**TASK DIRECTIONS:** Each line below that includes the word "group" is to be reported.

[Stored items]
****************************************

DFT results

We ran GGA-PBEsol on silicon diselenide (SiSe2) [P4_12_12, tetragonal] and found that its second-order elastic constant C13 is 15.23 GPa, its second-order elastic constant C33 is 27.84 GPa, its second-order elastic constant C44 is 27.15 GPa, its Poisson's ratio (Voigt–Reuss–Hill average) is 0.201, its polycrystalline longitudinal sound velocity is 3.283 km s⁻¹ and its transverse wave speed c_T in a polycrystalline solid is 2.009 km s⁻¹. We ran AM05 on SiOs [Pm-3m, cubic] and found that its V/N is 12.6 Å³/atom. When SiOs (P213) is measured, the volume is 13.22 Å³/atom (diffraction). We ran PET-OMat-S (machine-learned potential) on CaSn2Sb2 [P-3m1, trigonal] and found that its wavenumber of the lowest-lying optical phonon at the Brillouin zone centre (negative if imaginary) is 52.70 cm^-1. When cubic aluminum arsenide is calculated with rev-vdW-DF2, the V/N is 23.3 Å³/atom. As measured, AlAs (F-43m) has a volume of 22.67 Å³/atom (diffraction). When KLiTe [P4/nmm, tetragonal] (under 2 GPa pressure) is calculated with vdW-DF-C09 (remark: doubtful), the direction-averaged hole mass m_h (harmonic mean) is 0.603 m_e. When TiMo [Pm-3m] is calculated with PET-OMat-S (machine-learned potential), the V/N is 15.8 Å³/atom. We ran GGA-PBEsol on CsInSe2 [I4/mcm, tetragonal] and found that its low-frequency dielectric constant is 8.8. We ran GGA-PBEsol on antifluorite rubidium telluride and found that its isotropic shear modulus μ (Hill approximation) is 5.68 GPa, its VRH Young's modulus is 14.84 GPa, its second-order elastic constant C11 is 21.07 GPa, its second-order elastic constant C12 is 8.60 GPa and its second-order elastic constant C44 is 5.34 GPa. When magnesium antimonide (Mg3Sb2) [P-3m1, trigonal] is calculated with GGA-PBEsol, the bulk modulus is 45 GPa. When it is measured, the bulk modulus is 36.4 GPa (resonant ultrasound spectroscopy). We ran GGA-PBEsol on bcc rubidium and found that its V/N is 86.6 Å³/atom. In the lab, it shows a volume of 88.37 Å³/atom (77 K, diffraction). When SiGe [P-6m2, hexagonal] (under biaxial strain of +3.6% in the (0001) plane) is calculated with DFT-LDA, the V/N is 21.9 Å³/atom. We ran r2SCAN meta-GGA on hcp Zn [P63/mmc] (remark: doubtful) and found that its average v_F is 15.27 10⁵ m/s. We ran GGA-PBEsol on Ti2Ga [P6_3/mmc, hexagonal] (under biaxial strain of -3% in the (0001) plane) and found that its phonon-limited in-plane resistivity ρ_ab at room temperature is 62.42 micro-ohm cm, its phonon-limited resistivity along the c axis at room temperature is 34.99 micro-ohm cm, its electron-phonon coupling constant λ is 0.498 and its electron mean free path λ (300 K) is 2.585 nm. We ran PBE+D3 on zinc-blende ZnO (under biaxial strain of +3% in the (111) plane) and found that its calculated smallest direct gap is 0.500 eV. In the lab, unstrained ZnO (zinc blende, F-43m) shows a band gap of 3.27 eV. When TiNbSi [P3m1, trigonal] is calculated with r2SCAN meta-GGA, the bulk modulus is 127 GPa. When MgZnO2 [P-4m2, tetragonal] (under biaxial strain of -1.6% in the (100) plane) is calculated with GGA-PBEsol, the direction-averaged hole mass m_h (harmonic mean) is 0.824 m_e, the isotropic shear modulus μ (Hill approximation) is 40.06 GPa, the VRH Young's modulus is 109.8 GPa, the strain energy E_s is 4.567 meV per atom and the average in-plane stress (tensile positive) is -3.390 GPa.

Computed values

With r2SCAN, we obtain for SrCa₂Te₃ (space group C2/m) (C2/m ordering) (remark: doubtful) an average electron effective mass of 0.36 m_0.

Calculations on InAsS (space group C2/m) with PBEsol+D3(BJ) yield an average electron effective mass of 0.19 m_0.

First-principles data

HSE06 gives Sn$_\text{Al}$ in Ga$_{2}$AlSb$_{3}$ (gallium aluminum antimonide) [P31m] (substituted fraction x = 1/6) a calculated largest E$_{g}$ near the Fermi energy of 0.657 eV and a calculated energy separation between the highest filled and lowest empty states of 0.000 eV. HSE06 gives the ZrSSe (010) surface [Pnma] (7.7 Å slab) a conduction band minimum below the vacuum level of 4.4 eV. BEEF-vdW predicts that neutral Mo$_\text{Ta}$ in Ta$_{2}$MoN$_{3}$ (tantalum molybdenum nitride) [P$\bar{6}$m2] (pure-element reservoirs, 24-atom supercell) has a formation energy of 1.4 eV. MACE-MPA-0 (machine-learned potential) predicts that Pt$_\text{Cd}$ in Cu$_{2}$CdGeTe$_{4}$ [I$\bar{4}$2m] (substituted fraction x = 1/4) has a substitution energy of 0.8 eV. HSEsol predicts that NaFeP (sodium iron phosphide) [P4/nmm] has a calculated energy gap of 0.0 eV. r²SCAN gives a neutral Au-on-In antisite in Au7CuIn2Sb2 [C2/m] (24-atom cell) a density of states within about 0.4 eV of the Fermi energy of 0.402 states/eV per atom. SevenNet-l3i5 (machine-learned potential) gives La$_{3}$NbO$_{7}$ (lanthanum niobium oxide) [C222$_{1}$] a ΔE$_{f}$ of -3.3 eV/atom. GGA-PBEsol predicts that CdAs4 [P21/c] has a density of states within about 0.4 eV of the Fermi energy of 0.122 states/eV per atom. vdW-DF3-opt2 gives the (001) face of Au-Cu compound AuCu [I4$_{1}$/amd] (12.0 Å slab) a calculated energy gap of 0.0 eV. GGA-PBEsol gives Mn substituting for Au in AuIn2 [Fm-3m] (1 in 8) (remark: doubtful: a missing or small moment may come from starting with too little spin, or none) a density of states within about 0.4 eV of the Fermi energy of 0.470 states/eV per atom. r²SCAN predicts that Cd$_\text{Ga}$ in Ta$_{5}$GaSi$_{2}$ (tantalum gallium silicide) [Fmmm] (substituted fraction x = 1/4) has a substitution energy of 2.2 eV. rVV10 gives the (010) face of Ca$_{3}$Al$_{2}$Si$_{2}$ (calcium aluminum silicide) [Immm] (11.1 Å slab) an E$_{vac}$ − E$_{F}$ of 3.6 eV. HSE06 gives Ge substituting for Si (site 2 of 2) in W2TiSi2C5 [R3m] (1 in 8) (remark: doubtful: the cell isn't fully relaxed) a density of states within about 0.4 eV of the Fermi energy of 0.273 states/eV per atom. r²SCAN+D3(BJ) predicts that Te$_{4}$O$_{4}$SeS$_{3}$ [Cm] (remark: doubtful) has a CBM effective mass of 0.29 m_e. r²SCAN predicts that In$_\text{Au}$ in Zr-Au-Ag compound Zr$_{2}$AuAg [I4/mmm] (substituted fraction x = 1/8) has a density of states within about 0.4 eV of the Fermi energy of 0.931 states/eV per atom. HSE06 predicts that CoCu7 [P21/m] has a magnetization M of 0.3 μB/atom. GGA-PBEsol gives Pb$_{3}$CdSeTe$_{3}$ [Amm2] an atomic volume of 31 A^3/atom. r²SCAN gives Fe substituting for Pd (site 2 of 3) in vysotskite (PdS) [P42/m] (1 in 16) (remark: doubtful: the run may have ended in a false, metastable or unconverged electronic or spin state) a cell spin magnetic moment of 2.074 μB and a largest local magnetic moment (spin contribution) of 2.270 μB. BEEF-vdW predicts that Ir$_{2}$NiO$_{6}$ (iridium nickel oxide) [P4$_{2}$/mnm] (remark: doubtful: it includes the strain energy of another functional's geometry) has a ΔE$_{f}$ of -0.8 eV/atom. MACE-MPA-0 (machine-learned potential) gives Mn$_\text{Rh}$ in Ca-Rh-Pd-Sn compound Ca$_{2}$RhPdSn$_{4}$ [Amm2] (substituted fraction x = 1/4) a substitution energy of 1.6 eV. r²SCAN+D3(BJ) gives the (100) face of SrMg$_{2}$PtSi (strontium magnesium platinum silicide) [I4mm] (4.4 Å slab) a specific surface energy of 1.2 J/m2. GGA-PBEsol gives the (110) face of ScAlN$_{2}$ (scandium aluminum nitride) [P4/nmm] (10.8 Å slab) an ionisation energy of 3.8 eV. PET-OMat-S (machine-learned potential) predicts that the (100) surface of RhPd3 [I4/mmm] (7.7 Å film) has a specific surface energy of 1.7 J/m2. GGA-PBEsol predicts that the (100) face of magnesium selenate (MgSeO$_{4}$) [I$\bar{4}$] (13.5 Å slab) has a calculated energy gap of 3.4 eV.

****************************************

**RESULT:**
With r2SCAN, we obtain for SrCa₂Te₃ (space group C2/m) (C2/m ordering) (remark: doubtful) an average electron effective mass of 0.36 m_0.
Calculations on InAsS (space group C2/m) with PBEsol+D3(BJ) yield an average electron effective mass of 0.19 m_0.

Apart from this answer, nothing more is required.